The most unfortunate thing about the Samsung UE40D5520's motion performance is arguably the fact that the trace amounts of motion blur reported can't be tackled satisfactorily by the provided TruMotion 100Hz system. While this does indeed reduce the impact of the blur and make motion look slightly more fluid, it also generates some rather distracting side-effects such as haloing around moving objects, and a flickering effect if the motion is particularly fast.

Still, overall it wouldn't be fair to harp on about the Samsung UE40D5520's motion issues too much, because at the TV's price point, they're actually very restrained. This joins with the set's strong contrast and brightness performance to help the Samsung UE40D5520 do a fine job of delivering all the detail that distinguishes HD picture quality too.

Even its standard-definition pictures are passably sharp, if a touch noisy. However, the Samsung UE40D5520's upscaling results aren't as accomplished as those of Samsung's higher spec LCD TVs, particularly models in the D7000 and D8000 ranges.

The main complaint that could be levelled at the Samsung UE40D5520's pictures, though, is that there's a small amount of that all-too-common problem of backlight inconsistency. In other words, if you're watching a very dark scene in a dark room, some patches of the picture look marginally brighter than others when they're not supposed to.

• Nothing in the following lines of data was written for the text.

LaY3As4 (Pm-3m)

This crystal was modelled from YAs (Fm-3m) by replacing 25% of the Y by La in an ordered pattern.

PBEsol: plane-wave DFT (VASP), gave the structure

Computing times, on virtual CPUs of a shared server
Method | k-points | One run
PBEsol (VASP) | 6×6×6 | 1.9 min on 1 CPU
One run is the wall time to compute the 8-atom cell from scratch, at fixed geometry with those k-points, plus any analysis of its bands, orbitals and charges, which differs between methods.

The thermal expansion is from quasi-harmonic theory to first order, for the perfect crystal. Against 85 measured crystals, PBEsol's mean coefficient was typically 8% off in insulators and 12% in metals, mostly too low, and one time in ten a quarter off or more. The phonons were computed in supercells, with k-meshes of their own. The heat capacity is that of harmonic phonons and any free electrons at the static lattice, with the work of expansion. Against 97 measured crystals, PBEsol's heat capacity was typically 1.5% off, and one time in ten 5% or more. The entropy is that of harmonic phonons and any free electrons, at the static lattice. Against 85 measured crystals, PBEsol's entropy was typically 2% off, and one time in ten 6% or more. A random alloy would also have an entropy of mixing.

The crystal is cubic (Pm-3m). Its primitive cell in extended XYZ format, in Å:
8
Lattice="0 0 -5.8485 0 -5.8485 0 -5.8485 0 0" pbc="T T T"
As -2.924 -2.924 -2.924
As 0 0 -2.924
As 0 -2.924 0
As -2.924 0 0
La 0 0 0
Y -2.924 -2.924 0
Y -2.924 0 -2.924
Y 0 -2.924 -2.924

Property | PBEsol
Volume per atom (Å³) | 25.01
Mean linear thermal expansion coefficient at 300 K (10⁻⁶/K) | 10.0
Heat capacity at constant pressure at 300 K (J/(K·mol of atoms)) | 24.2
Entropy at 298.15 K (J/(K·mol of atoms)) | 35.2
Bulk modulus (GPa) | 79
Shear modulus (GPa) | 50

It has no band gap in PBEsol.

At 0 K, PBEsol finds no imaginary vibration at the zone centre. Its PBEsol energy of mixing from YAs and LaAs in the Fm-3m structure is +34 meV/atom.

Crystal record: Ca3Cu2FeO6 (P4/mmm)

The starting structure is that of CaCuO2 (P4/mmm), with 1/3 of the Cu replaced by Fe in one ordered arrangement.

PBEsol: plane-wave DFT (VASP), gave the structure
PET-OMat-S: machine-learned potential, relaxed for itself

Computing times, on virtual CPUs of a shared server
Method | k-points | One run
PBEsol (VASP) | 8×8×3 | 3.3 min on 8 CPUs
PET-OMat-S | n/a | under 1 s on 1 CPU
One run is the wall time to compute the 12-atom cell from scratch, at fixed geometry with those k-points, plus any analysis of its bands, orbitals and charges, which differs between methods.

PBEsol often misses the gap of magnetic compounds like this one. The density of states is a broadened average over interpolated bands, and can be 20% or more from the value at the Fermi level itself. The spins were started parallel, and another order may lie lower. The k-mesh alone can make changes of about 3% in the density of states, so its trend here is hardly resolved.

data_Ca3Cu2FeO6
_symmetry_space_group_name_H-M 'P4/mmm'
_symmetry_Int_Tables_number 123
_cell_length_a 3.822
_cell_length_b 3.822
_cell_length_c 9.518
_cell_angle_alpha 90
_cell_angle_beta 90
_cell_angle_gamma 90
loop_
_atom_site_label
_atom_site_fract_x
_atom_site_fract_y
_atom_site_fract_z
O1 0 0.5 0.1672
O2 0 0.5 0.5
Ca1 0.5 0.5 0
Ca2 0.5 0.5 0.324
Fe1 0 0 0.5
Cu1 0 0 0.1691

Property | PBEsol | PET-OMat-S
Formation energy (eV/atom) | −1.944 | n/a
Spin moment per atom (μB) | 0.27 | n/a
Volume per atom (Å³) | 11.59 | 12.25
Bulk modulus (GPa) | n/a | 111
Density of states within 0.4 eV of E_F (states/eV per atom) | 0.31 | n/a

It has no band gap in PBEsol.

At 0 K, PET-OMat-S finds it unstable, with imaginary vibration in a supercell of 48 atoms (down to 42i cm⁻¹).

Computed properties of Hf2ZrS4Se2 (Cm)

This crystal was derived from Hf3S4Se2 (C2/m; itself made from HfS2 by substitution) by replacing 33.3% of the Hf by Zr in an ordered pattern.

Structure relaxed by PBE+D3(BJ) in our DFT code. Also run on that structure: the hybrid HSE06@PBE (GPAW). Relaxed separately: the machine-learned potential PET-OMat-S+D3(BJ).

Computing times, on virtual CPUs of a shared Intel Xeon (Granite Rapids) server
Method | k-points | One run
PBE+D3(BJ) (our DFT code) | 7×7×3 | 3.8 min on 1 CPU
r2SCAN+D3(BJ) (our DFT code) | 7×7×3 | 4.8 min on 1 CPU
HSE06@PBE (GPAW) | 4×4×2 | not given
PET-OMat-S+D3(BJ) | n/a | under 1 s on 1 CPU
One run is the wall time to compute the 9-atom cell from scratch, at fixed geometry with those k-points, plus any analysis of its bands, orbitals and charges, which differs between methods.

The formation energy's elemental references include the S8 molecule.

The crystal is monoclinic (Cm). Its primitive cell in POSCAR format:
Hf2ZrS4Se2
1.0
0 -3.6547 0
-6.679 1.8273 -0.0892
2.2979 0 -8.3129
S Se Zr Hf
4 2 1 2
Direct
0.8081 0.6162 0.3612
0.859 0.718 0.9718
0.1393 0.2786 0.0245
0.1926 0.3852 0.6414
0.5367 0.0734 0.2972
0.4641 0.9282 0.7033
0.3312 0.6624 0.166
0.6686 0.3373 0.8343
0.0004 0.0008 0.5004

Band gap (eV): PBE+D3(BJ) gives 0.54, HSE06@PBE gives 1.42
Formation energy (eV/atom): PBE+D3(BJ) gives −1.566, PET-OMat-S+D3(BJ) gives −1.574
Volume per atom (Å³): PBE+D3(BJ) gives 22.63, PET-OMat-S+D3(BJ) gives 22.62
Bulk modulus (GPa): PBE+D3(BJ) gives 38, PET-OMat-S+D3(BJ) gives 38
Harmonic-mean hole mass (m_e): PBE+D3(BJ) gives 0.28

In PBE+D3(BJ) the gap is indirect; the valence edge is mainly Se p and S p; the conduction edge is mainly Hf d and Zr d.

At 0 K, PBE+D3(BJ) finds no imaginary vibration at the zone centre.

Crystal record: SnGe4SeTe4 (I4/mmm)

The starting structure is that of GeTe (Fm-3m), with 1/5 of the Ge replaced by Sn and 1/5 of the Te replaced by Se in one ordered arrangement.

r2SCAN: meta-GGA DFT (VASP), gave the structure
HSE06: hybrid DFT (VASP), at the r2SCAN geometry
PBEsol: plane-wave DFT (VASP), relaxed for itself
PET-MAD-S 1.6: machine-learned potential, relaxed for itself

Computing times, on virtual CPUs of a shared AMD EPYC server
Method | k-points | One run
r2SCAN (VASP) | 8×8×8 | 4.6 min on 16 CPUs
PBEsol (VASP) | 8×8×8 | 3.8 min on 2 CPUs
TASK (VASP) | 8×8×8 | 5.4 min on 4 CPUs
HSE06 (VASP) | 4×4×4 | 36 min on 16 CPUs
PET-MAD-S 1.6 | n/a | under 1 s on 1 CPU
One run is the wall time to compute the 10-atom cell from scratch, at fixed geometry with those k-points, plus any analysis of its bands, orbitals and charges, which differs between methods.

A machine-learned potential finds that this structure, once disturbed, distorts and gains at least 18 meV per atom. Spin-orbit coupling is left out of the properties listed below, though the crystal holds Te.

The crystal is tetragonal (I4/mmm). Its primitive cell in fractional coordinates:
a, b, c = 4.227, 4.227, 15.276 Å; α, β, γ = 97.95°, 82.05°, 90°
Ge 0.9005 0.0995 0.199
Ge 0.2996 0.7004 0.4007
Ge 0.7004 0.2996 0.5993
Ge 0.0995 0.9005 0.801
Se 0 0 0
Sn 0.5 0.5 0
Te 0.8011 0.1989 0.3978
Te 0.1989 0.8011 0.6022
Te 0.6031 0.3969 0.7937
Te 0.3969 0.6031 0.2063

Sn has 4 Se at 2.99 and 2 Te at 3.09 Å.

Band gap (eV): r2SCAN gives 0.10, HSE06 gives 0.40, PBEsol gives 0.05
Formation energy (eV/atom): r2SCAN gives −0.071, PBEsol gives −0.149, PET-MAD-S 1.6 gives −0.085
Volume per atom (Å³): r2SCAN gives 26.77, PBEsol gives 25.87, PET-MAD-S 1.6 gives 26.85

The r2SCAN gap is so narrow that the bands may be crossed or inverted.

At 0 K, PET-MAD-S 1.6 finds it unstable, with imaginary vibration at the zone centre (down to 98i cm⁻¹).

Crystal record: KVI3 (P63/mmc)

This crystal was built from CsVI3 (P63/mmc) by replacing Cs by K.

Method
Our DFT code relaxed the cell in HSE06, with our DFT code's soft PAW datasets, plane waves to 420 eV, Gaussian smearing of 0.02 eV. That geometry also served for PBEsol+SOC (VASP). A copy was also relaxed with r2SCAN (our DFT code).

Computing times, on virtual CPUs of a shared AMD EPYC server
Method | k-points | One run
HSE06 (our DFT code) | 4×4×4 | 51 s on 8 CPUs
r2SCAN (our DFT code) | 4×4×4 | 50 s on 2 CPUs
PBEsol+SOC (VASP) | 4×4×4 | not given
r2SCAN (our DFT code, second run) | 4×4×4 | 59 s on 1 CPU
B3LYP (our DFT code) | 3×3×3 | 65 s on 4 CPUs
PBEsol+DMFT (w2dynamics) | 6×6×6 | not given
One run is the wall time to compute the 10-atom cell from scratch, at fixed geometry with those k-points, plus any analysis of its bands, orbitals and charges, which differs between methods. Semilocal runs correct the energies, forces and stresses of B3LYP (our DFT code) for a coarse k-mesh, and a single run's time leaves them out. DMFT's k-points and times are for primitive cells, which can have fewer atoms, and one run covers its bands and all the iterations of its loop.

A machine-learned potential finds that this structure, once disturbed, distorts and gains at least 17 meV per atom. The formation energy's elemental references include the I2 molecule. Bulk KVI3 was computed with parallel spins. At its relaxed geometry under PBEsol, the lower of two antiparallel starts ends about 130 meV per magnetic atom lower, so the moment, gap and stability given are not the ground state's.

Structure
Hexagonal, P63/mmc (No. 194), with a = 8.065 Å, c = 6.967 Å
V 2a (0, 0, 0)
I 6h (0.3244, 0.1622, 1/4)
K 2c (1/3, 2/3, 1/4)

V has 6 I at 2.86 Å.

Properties
Property | Method and value
Band gap (eV) | HSE06 gives 3.30, r2SCAN gives 1.57, PBEsol+SOC gives 0.42
Formation energy (eV/atom) | HSE06 gives −1.373, r2SCAN gives −1.288
Spin moment per atom (μB) | HSE06 gives 0.60, r2SCAN gives 0.60, PBEsol+SOC gives 0.60
Volume per atom (Å³) | HSE06 gives 39.24, r2SCAN gives 38.57
Harmonic-mean electron mass (m_e) | r2SCAN gives 2.279
Highest TO phonon at Γ (cm⁻¹) | HSE06 gives 231, r2SCAN gives 230

The hybrid B3LYP in our DFT code disagrees on the volume per atom, giving 42.25 Å³. Dynamical mean-field theory (PBEsol+DMFT in w2dynamics; U = 5.8 eV and J = 0.64 eV on V d; a static U of 3 eV on I p) describes the paramagnet at 600 K. Such results depend on U and J, and a gap is typically 0.6 eV off. The paramagnet is an insulator, whose states are 82% V d just below the gap and 82% just above. It has a gap of about 2.0 eV and unscreened d moments of up to 3.0 μB.

Stability
At 0 K, HSE06 finds it unstable in this magnetic order.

Crystal record: In3Ga3N2P2As2 (P1)

This crystal was built from Ga3NPAs (Cm; itself made from GaAs by substitution) by replacing 50% of the Ga by In in an ordered pattern.

Structure relaxed by r2SCAN in our DFT code. Relaxed separately: the hybrid HSE06 (our DFT code) and PBEsol (our DFT code).

Computing times, on virtual CPUs of a shared AMD EPYC server
Method | k-points | One run
r2SCAN (our DFT code) | 6×7×6 | 3.1 min on 2 CPUs
PBEsol (our DFT code) | 6×7×6 | 3.3 min on 1 CPU
r2SCAN+SOC (our DFT code) | 6×7×6 | 3.5 min on 6 CPUs
HSE06 (our DFT code) | 6×7×6 | 2.1 min on 12 CPUs
One run is the wall time to compute the 12-atom cell from scratch, at fixed geometry with those k-points, plus any analysis of its bands, orbitals and charges, which differs between methods.

The formation energy's elemental references include orthorhombic P. The hardness isn't simulated, but is estimated as 0.151 times the shear modulus, by Teter's empirical rule. In tests on known covalent crystals, that was typically within 20% of the measured hardness, and at times 50% off. It leaves out the hardening of real samples by alloying, dopants and other defects. HSE06 tends to make a metal's bands too wide and its moments too large, so a GGA is often nearer to measurement.

The crystal is triclinic (P1). Its primitive cell in fractional coordinates:
a, b, c = 6.566, 6.576, 6.715 Å; α, β, γ = 119.03°, 98.94°, 70.81°
N 0.1373 0.3087 0.3363
N 0.6341 0.8049 0.356
P 0.6087 0.4541 0.6427
P 0.1363 0.9312 0.6431
In 0.0207 0.0425 0.0348
In 0.5214 0.5387 0.0421
In 0.0119 0.3228 0.6233
Ga 0.513 0.8156 0.6109
Ga 0.9752 0.6491 0.3509
Ga 0.472 0.1516 0.3405
As 0.1101 0.6278 0.0246
As 0.6093 0.103 0.9948

Property | r2SCAN | HSE06 | PBEsol
Formation energy (eV/atom) | −0.217 | −0.156 | −0.111
Volume per atom (Å³) | 19.95 | 19.93 | 19.75
Bulk modulus (GPa) | n/a | n/a | 83
Vickers hardness estimate (GPa) | n/a | n/a | 6.1

It has no band gap in r2SCAN. It has none in HSE06 either. BEEF-vdW in the program VASP has no result, as its relaxation didn't settle in 14 steps.

At 0 K, r2SCAN finds no imaginary vibration at the zone centre. Its r2SCAN energy of mixing from Ga3NPAs and In3NPAs in the Cm structure is +64 meV/atom.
Ca2Zn2SO3 (Pmm2)

This crystal was derived from MgZnO2 (Pmmn; itself made from MgO by substitution) by replacing Mg by Ca, then replacing 25% of the O by S in an ordered pattern.

Quantum ESPRESSO relaxed the cell in PBEsol, with GBRV 1.5 ultrasoft PBEsol pseudopotentials, cutoffs of 45 Ry for the orbitals and 360 Ry for the density, and Gaussian smearing of 0.02 eV. That geometry also served for the hybrid HSE06@PBE (GPAW) and optB88-vdW+U (VASP; U = 7.5 eV on Zn d).

Computing times, on virtual CPUs of a shared Intel Xeon server
Method | k-points | One run
PBEsol (Quantum ESPRESSO) | 8×6×4 | 2.7 min on 2 CPUs
optB88-vdW+U (VASP) | 8×6×4 | not given
r2SCAN+rVV10 (VASP) | 8×6×4 | not given
HSE06@PBE (GPAW) | 5×3×2 | not given
One run is the wall time to compute the 8-atom cell from scratch, at fixed geometry with those k-points, plus any analysis of its bands, orbitals and charges, which differs between methods.

A machine-learned potential finds that this structure, once disturbed, distorts and gains at least 182 meV per atom. The formation energy's elemental references include the S8 molecule.

The crystal is orthorhombic, Pmm2 (No. 25), with a = 3.243 Å, b = 5.141 Å, c = 6.589 Å. Its sites are S 1b (0, 1/2, 0.146); O 1b (0, 1/2, 0.598), 1c (1/2, 0, 0.852), 1c (1/2, 0, 0.412); Ca 1a (0, 0, 0.142), 1d (1/2, 1/2, 0.826); Zn 1a (0, 0, 0.621), 1d (1/2, 1/2, 0.403).

Property | PBEsol | HSE06@PBE | optB88-vdW+U
Band gap (eV) | 1.27 | 2.46 | 1.64
Formation energy (eV/atom) | −1.812 | n/a | n/a
Volume per atom (Å³) | 13.73 | n/a | n/a
Harmonic-mean electron mass (m_e) | 0.296 | n/a | 0.308
Harmonic-mean hole mass (m_e) | 0.48 | n/a | 0.54

In PBEsol the gap is indirect; the valence edge is mainly S p.

At 0 K, the machine-learned potential MACE-MPA-0 finds it unstable, with imaginary vibration at the zone centre (down to 198i cm⁻¹).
Crystal record: K4NCl (P-6m2)

K4NCl was derived from Na4NCl (P-6m2; itself made from Na2S by substitution) by replacing Na by K.

Method
VASP relaxed the cell in rev-vdW-DF2, with PBE PAW potentials (N, Cl, K_sv), a 520 eV cutoff, Gaussian smearing of 0.1 eV.

Computing times, on virtual CPUs of a shared server
Method | k-points | One run
rev-vdW-DF2 (VASP) | 9×9×4 | 4 min on 2 CPUs
One run is the wall time to compute the 6-atom cell from scratch, at fixed geometry with those k-points, plus any analysis of its bands, orbitals and charges, which differs between methods.

The cell's proportions changed by 25% as it relaxed. A machine-learned potential finds that this structure, once disturbed, distorts and gains at least 123 meV per atom. The density of states is a broadened average over interpolated bands, and can be 20% or more from the value at the Fermi level itself. The orbitals' densities at the program's own Fermi level add up to more than the rev-vdW-DF2 density of states. Two such values in three are over 10% too low, and some by half.

Structure
The crystal is hexagonal, P-6m2 (No. 187), with a = 5.035 Å, c = 7.421 Å. Its sites are N 1a (0, 0, 0); K 1b (0, 0, 1/2), 1c (1/3, 2/3, 0), 2i (2/3, 1/3, 0.211); Cl 1d (1/3, 2/3, 1/2).

Properties
Property | rev-vdW-DF2
Formation energy (eV/atom) | −0.287
Volume per atom (Å³) | 27.16
Density of states at E_F (states/eV per atom) | 0.18

It has no band gap in rev-vdW-DF2, and the states at the Fermi level are mainly N p.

Crystal record: TiMnFePt (Pmmm)

This crystal was modelled from TiMnCoPt (Pmmm) by replacing Co by Fe.

The geometry is from PBEsol (VASP, 500 eV cutoff) under symmetry constraints. Single-point runs followed with r2SCAN-L (VASP). Values from the machine-learned potential MACE-MPA-0 follow a separate relaxation.

Computing times, on virtual CPUs of a shared AMD EPYC server
Method | k-points | One run
PBEsol (VASP) | 10×10×10 | not given
r2SCAN-L (VASP) | 10×10×10 | not given
MACE-MPA-0 | n/a | under 1 s on 1 CPU
PBEsol+DMFT (w2dynamics) | 14×12×12 | 15 min on 8 CPUs
One run is the wall time to compute the 4-atom cell from scratch, at fixed geometry with those k-points, plus any analysis of its bands, orbitals and charges, which differs between methods. DMFT's k-points and times are for primitive cells, which can have fewer atoms, and one run covers its bands and all the iterations of its loop.

The formation energy's elemental references include antiferromagnetic fcc Mn. The anisotropy is the energy with the spins across an axis, as a mean over such directions, less that with them along it. Here that axis is the orthorhombic axis of 4.00 Å. It is the spin-orbit part alone, with no dipolar or shape energy, for a perfectly ordered crystal at 0 K, from the magnetic force theorem on a finer k-mesh than the one listed (in the first method, 19×17×16). In tests on 17 metals, PBEsol gave the measured sign for 16, but came within a factor of two for only 10. r2SCAN-L is an orbital-free form of r2SCAN, which takes the density's Laplacian in place of the kinetic energy density. The spins were started parallel, and another order may lie lower.

The crystal is orthorhombic (Pmmm). Its primitive cell in POSCAR format:
TiMnFePt
1.0
3.3866 0 0
0 3.9211 0
0 0 3.9986
Ti Mn Fe Pt
1 1 1 1
Direct
0 0 0
0 0.5 0.5
0.5 0.5 0
0.5 0 0.5

Formation energy (eV/atom): PBEsol gives −0.412, MACE-MPA-0 gives −0.427
Spin moment per atom (μB): PBEsol gives 1.10, r2SCAN-L gives 1.15
Volume per atom (Å³): PBEsol gives 13.27, MACE-MPA-0 gives 13.92
Magnetocrystalline anisotropy (positive for an easy axis), in meV/atom: PBEsol gives 0.275

It has no band gap in PBEsol, and the states at the Fermi level are mainly Fe d and Mn d. r2SCAN in our DFT code has no result, as it relaxes the crystal to another structure. The hybrid HSE06 in our DFT code has no result, as its electronic state failed the program's own checks. Dynamical mean-field theory (PBEsol+DMFT in w2dynamics; U = 6.6 eV and J = 0.82 eV on Fe d; U = 6 eV and J = 0.76 eV on Mn d; U = 3.7 eV and J = 0.57 eV on Ti d) describes the paramagnet at 600 K. Such results depend on U and J. The paramagnet is a bad metal, in which d electrons of Mn scatter too strongly to form quasiparticles, so it has no mass enhancement. It has unscreened d moments of up to 3.2 μB.

At 0 K, PBEsol finds no imaginary vibration at the zone centre.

Tetragonal CsFe2SiAs from first principles

The starting structure is that of CsFe2As2 (I4/mmm), with 1/2 of the As replaced by Si in one ordered arrangement.

How was it computed?
VASP relaxed the cell in PBEsol, with PBE PAW potentials (Si, Fe, As, Cs_sv), a 450 eV cutoff, Gaussian smearing of 0.1 eV. A copy was also relaxed with the machine-learned potential MACE-MPA-0.

Computing times, on virtual CPUs of a shared server
Method | k-points | One run
PBEsol (VASP) | 9×9×9 | 2 min on 2 CPUs
MACE-MPA-0 | n/a | under 1 s on 1 CPU
One run is the wall time to compute the 5-atom cell from scratch, at fixed geometry with those k-points, plus any analysis of its bands, orbitals and charges, which differs between methods.

The density of states is a broadened average over interpolated bands, and can be 20% or more from the value at the Fermi level itself. Bulk CsFe2SiAs was computed with parallel spins. At its relaxed geometry under PBEsol, the lower of two antiparallel starts ends within 15 meV per magnetic atom, so the true order is left open.

Where are the atoms?
The crystal is tetragonal, I4mm (No. 107), with a = 3.668 Å, c = 15.447 Å. Its sites are Si 2a (0, 0, 0.3386); Fe 4b (0, 1/2, 0.2516); As 2a (0, 0, 0.6579); Cs 2a (0, 0, 0.0004).

What does the calculation predict?
Property | PBEsol | MACE-MPA-0
Formation energy (eV/atom) | −0.129 | −0.101
Spin moment per atom (μB) | 0.47 | n/a
Volume per atom (Å³) | 20.79 | 22.55
Bulk modulus (GPa) | n/a | 41
Density of states at E_F (states/eV per atom) | 0.84 | n/a
Highest phonon at Γ (cm⁻¹) | n/a | 333

It has no band gap in PBEsol, and the states at the Fermi level are mainly Fe d.

What is known of its stability?
At 0 K, PBEsol in the program GPAW finds no imaginary vibration at the zone centre.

Crystal record: Ag4In3Sb (Cmmm)

Ag4In3Sb was built from Au4Sn3Sb (I4/mmm) by replacing Sn by In, then rearranging the In and Sb atoms into a pattern of space group Cmmm, then replacing Au by Ag.

How was it computed?
VASP relaxed the cell in r2SCAN, with PBE PAW potentials (Ag, In_d, Sb), a 500 eV cutoff, Gaussian smearing of 0.1 eV. A copy was also relaxed with PBEsol (VASP).

Computing times, on virtual CPUs of a shared AMD EPYC server
Method | k-points | One run
r2SCAN (VASP) | 7×7×9 | not given
r2SCAN (GPAW) | 7×7×9 | 8.5 min on 8 CPUs
PBEsol (VASP) | 7×7×9 | not given
SCAN+rVV10 (VASP) | 7×7×9 | not given
HSE06 (VASP) | 6×6×8 | not given
One run is the wall time to compute the 8-atom cell from scratch, at fixed geometry with those k-points, plus any analysis of its bands, orbitals and charges, which differs between methods. HSE06 (VASP) takes its exact exchange from every second k-point along each axis.

The cell's proportions changed by 27% as it relaxed. A machine-learned potential finds that this structure, once disturbed, distorts and gains at least 76 meV per atom. The density of states is a broadened average over interpolated bands, and can be 20% or more from the value at the Fermi level itself.

Where are the atoms?
The crystal is orthorhombic (Cmmm). Its primitive cell in JSON:
{"lattice_angstrom": [[-2.2767, 2.2767, -6.0542], [-2.2767, 2.2767, 6.0542], [3.343, 3.343, 0.0]], "species": ["In", "In", "In", "Sb", "Ag", "Ag", "Ag", "Ag"], "fractional": [[0.0, 0.0, 0.0], [0.5, 0.5, 0.0], [0.0, 0.5, 0.5], [0.5, 0.0, 0.5], [0.2583, 0.2417, 0.5], [0.7417, 0.7583, 0.5], [0.764, 0.264, 0.0], [0.236, 0.736, 0.0]]}

What does the calculation predict?
Property | r2SCAN | PBEsol
Formation energy (eV/atom) | 0.119 | 0.124
Volume per atom (Å³) | 23.04 | 22.10
Density of states at E_F (states/eV per atom) | 0.39 | 0.40

It has no band gap in r2SCAN. It has none in HSE06 either. With 9×9×13 k-points in place of 7×7×9, r2SCAN gives a density of states at E_F of 0.43 states/eV per atom.

What is known of its stability?
At 0 K, the machine-learned potential PET-OMat-S finds it unstable, with imaginary vibration at the zone centre (down to 28i cm⁻¹). In r2SCAN it is unstable against its elements.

Crystal record: Nb2PtNi (P21/m)

This crystal was modelled from Hf2PtNi (P21/m) by replacing Hf by Nb.

Method
Structure relaxed by r2SCAN in the program VASP. Relaxed separately: PBEsol (VASP) and the machine-learned potential PET-OMat-S.

Computing times, on virtual CPUs of a shared AMD EPYC server
Method | k-points | One run
r2SCAN (VASP) | 7×8×6 | not given
r2SCAN (GPAW) | 7×8×6 | 9.2 min on 8 CPUs
PBEsol (VASP) | 7×8×6 | not given
mBEEF (VASP) | 7×8×6 | not given
PET-OMat-S | n/a | under 1 s on 1 CPU
One run is the wall time to compute the 8-atom cell from scratch, at fixed geometry with those k-points, plus any analysis of its bands, orbitals and charges, which differs between methods.

The cell's proportions changed by 40% as it relaxed. The properties listed below are for a state with no moment on Ni. The density of states is a broadened average over interpolated bands, and can be 20% or more from the value at the Fermi level itself.

Structure
The crystal is monoclinic (P21/m). Its primitive cell in fractional coordinates:
a, b, c = 4.962, 4.53, 5.439 Å; α, β, γ = 90°, 93.72°, 90°
Ni 0.6674 0.75 0.2473
Ni 0.3326 0.25 0.7527
Nb 0.1743 0.75 0.4639
Nb 0.8257 0.25 0.5361
Nb 0.186 0.75 0.9647
Nb 0.814 0.25 0.0353
Pt 0.6622 0.75 0.7466
Pt 0.3378 0.25 0.2534

Properties
Property | Method and value
Formation energy (eV/atom) | r2SCAN gives −0.420, PBEsol gives −0.418, PET-OMat-S gives −0.390
Volume per atom (Å³) | r2SCAN gives 15.25, PBEsol gives 14.92, PET-OMat-S gives 15.59
Bulk modulus (GPa) | PET-OMat-S gives 196
Density of states at E_F (states/eV per atom) | r2SCAN gives 0.88, PBEsol gives 0.91

It has no band gap in r2SCAN, and the states at the Fermi level are mainly Nb d and Ni d. With 9×11×7 k-points in place of 7×8×6, r2SCAN gives a density of states at E_F of 0.97 states/eV per atom.

Stability
At 0 K, PET-OMat-S finds no imaginary vibration in a supercell of 64 atoms.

However, again this issue is actually much less overt than it often is on affordable edge LED TVs. You can minimise its impact quite successfully if you take care to nudge down the brightness and, particularly, the backlight settings, from their factory preset levels.

The final test thrown at the Samsung UE40D5520 is the one predominantly aimed at gamers: the input lag measurement. Again the TV didn't let us down, producing a likeably low figure of just 35ms when using its Game preset that really shouldn't have any significant negative impact on your gaming skills.